As a graduate student, I participated in a Committee on the Status of Women in Physics (CSWP) joint site visit of the physics departments at Lawrence Berkeley National Labs and University of California, Berkeley. The site visit was very valuable for both departments in highlighting not only the areas where we could improve in creating supportive environments for women, but also areas where we were doing quite well.
First I'd like to say that site visits create a better department for everyone. Women (and other underrepresented groups) tend to be disproportionately negatively affected by general climate issues within departments. For instance, graduate student salaries effect everyone, and having higher salaries helps with recruitment and retention for both genders. However, we found at Berkeley -- a public school that tends to pay graduate students less than our private school competitors -- that admitted female graduate students were disproportionately more likely to reject our offer based on salary than male students. Perhaps this is because women are more likely to anticipate having a family while in graduate school, and are more concerned about finances than their male counterparts? I don't actually know the reason. All I know is that increasing salaries disproportionately increases the acceptance rate of women graduate students. So even if you are a person who doesn't think you are affected by the "climate for women" and that these site visits are of no benefit or interest to you, that simply isn't true. Most likely the outcomes of the site visit will be a better department for everyone.
For the visits at Berkeley, members from the CSWP suggested that we have department wide meetings prior to the site-visit to prepare. There were meetings that were both co-ed and women-only. There were meetings that were student-only, post-doc only, faculty-only, and department-wide. These meetings provided a forum where people could candidly discuss the goals for the visit, the areas where we ourselves would like to see improvement, and also to make everyone aware of all the practices in place within the departments. Even though I was the head of the women in physics group on campus, and had previously discussed climate issues with many people within these departments, I was surprised that I learned a lot from these discussions. In fact these preparational meetings were some of the most frank and informative conversations I've ever had about gender issues, and have been formative in many of my believes presented on this blog.
Critics may think that having a site visit will not tell the department anything that they don't know already, or will risk getting the department "in trouble" by highlighting problems like gender-bias, sexual harassment, or non-family-friendly practices etc. I would say that having an external, objective committee who is properly calibrated in what the standards are in other departments, and how one department compares another, is actually extremely valuable. The review allowed our departments to have a much more objective measure of how we were doing compared to other institutions, and also allowed us to more easily prioritize which initiatives/areas we should focus on.
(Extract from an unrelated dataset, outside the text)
"HISS against r²SCAN": {"on_each_member's_sign": {"agree": 7, "disagree": 1}, "on_each_pair's_order": {"agree": 24, "disagree": 1, "too_close_to_tell": 3}, "mean_difference": 0.224, "mean_absolute_difference_as_percent_of_the_mean_size": 33.2, "mean_absolute_difference_in_changes_between_members_as_percent_of_their_mean_size": 33.9}, "HSE06, relaxed against r²SCAN": {"on_each_member's_sign": {"agree": 7, "disagree": 1}, "on_each_pair's_order": {"agree": 25, "disagree": 0, "too_close_to_tell": 3}, "mean_difference": 0.326, "mean_absolute_difference_as_percent_of_the_mean_size": 48.4, "mean_absolute_difference_in_changes_between_members_as_percent_of_their_mean_size": 11.9}}}, {"quantity": "the energy of the lowest two hydroxyls over the lowest whole molecule's, in eV", "methods_and_checks": ["Plane-wave PAW DFT in our DFT code, in periodic amorphous cells of about 72 metal atoms that a learned potential quenched and r²SCAN relaxed. r²SCAN found the structures, and the hybrids are single points there. DD-PBE0 has 1/ε∞ of exact exchange, and HISS is a double range-separated hybrid. Each site is an O that was chosen beside its cell's widest void. \"HSE06, relaxed\" is no single point, but has each structure converged again in HSE06. At each charge DFT relaxed starting structures about the site. Where a first round of those gave a form of the wanted sort, with an even number of electrons, a learned potential proposed more. The lowest form of that sort was taken, which needn't be the lowest in the cell. Where hops were searched, it then settled, step by step, into any lower minimum that it reaches, with its charge kept, over less than 0.2 eV or before any hop. The film wasn't annealed about it. Only the neutral molecule was searched, whole or split into two hydroxyls. For those, each H in turn was also tried on every O within 6 Å of the chosen one, so they needn't be neighbours. The first starts lay within about 3.5 Å of the chosen O, and were followed wherever they relaxed to. No dispersion correction was added, which would lower a molecule's energy in the film. Its turning and rattling are treated as harmonic vibrations, which is crude in a wide void. A formation energy counts from the free molecule at rest. A site that has no such form, as one that traps nothing, has no value. At 30 sites of ten such defects in three compositions, r²SCAN's search was repeated with up to twice the starts and other random shakes. Of their 55 forms, 51 kept their energy within 0.05 eV. The other four differed by 0.3 to 0.5 eV (20 to 35% of r²SCAN's mean gap), two each way, so a search can miss a lower form. In cells four times as large, relaxed again in r²SCAN at the lower cutoff and with no new search, 55 formation energies moved by 0.13 eV, and 39 levels by 0.12 (root mean squares; both about 9% of that gap). Those of charged added O, of two holes and of two trapped electrons moved by up to 0.5. At the same structures, 16 r²SCAN levels differed in VASP by 0.04 eV, and 47 formation energies by 0.08 (root mean squares; 3 and 6% of that gap). No energy or level of this defect in an amorphous film was compared with a measurement, so those and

It also validated what some of us already knew (but perhaps others needed convincing) -- the importance of several practices/programs we had in place and the value they brought to the climate in the department.
In the years following our site visits, there was an upward trend in the number of female students and post-docs that accepted positions at both LBNL and UC Berkeley's physics departments. I am not sure how exactly these are correlated, but I suspect that having these department wide discussions, and the practices that were put into place after the visit, helped the departments as a whole be more cognizant of the importance of having a supportive climate, and the benefits of having more gender balance within our community.
I highly encourage Astronomy departments to take advantage of the CSWA Site Visit Program. It was of incredible value to the physics departments at Berkeley and LBNL.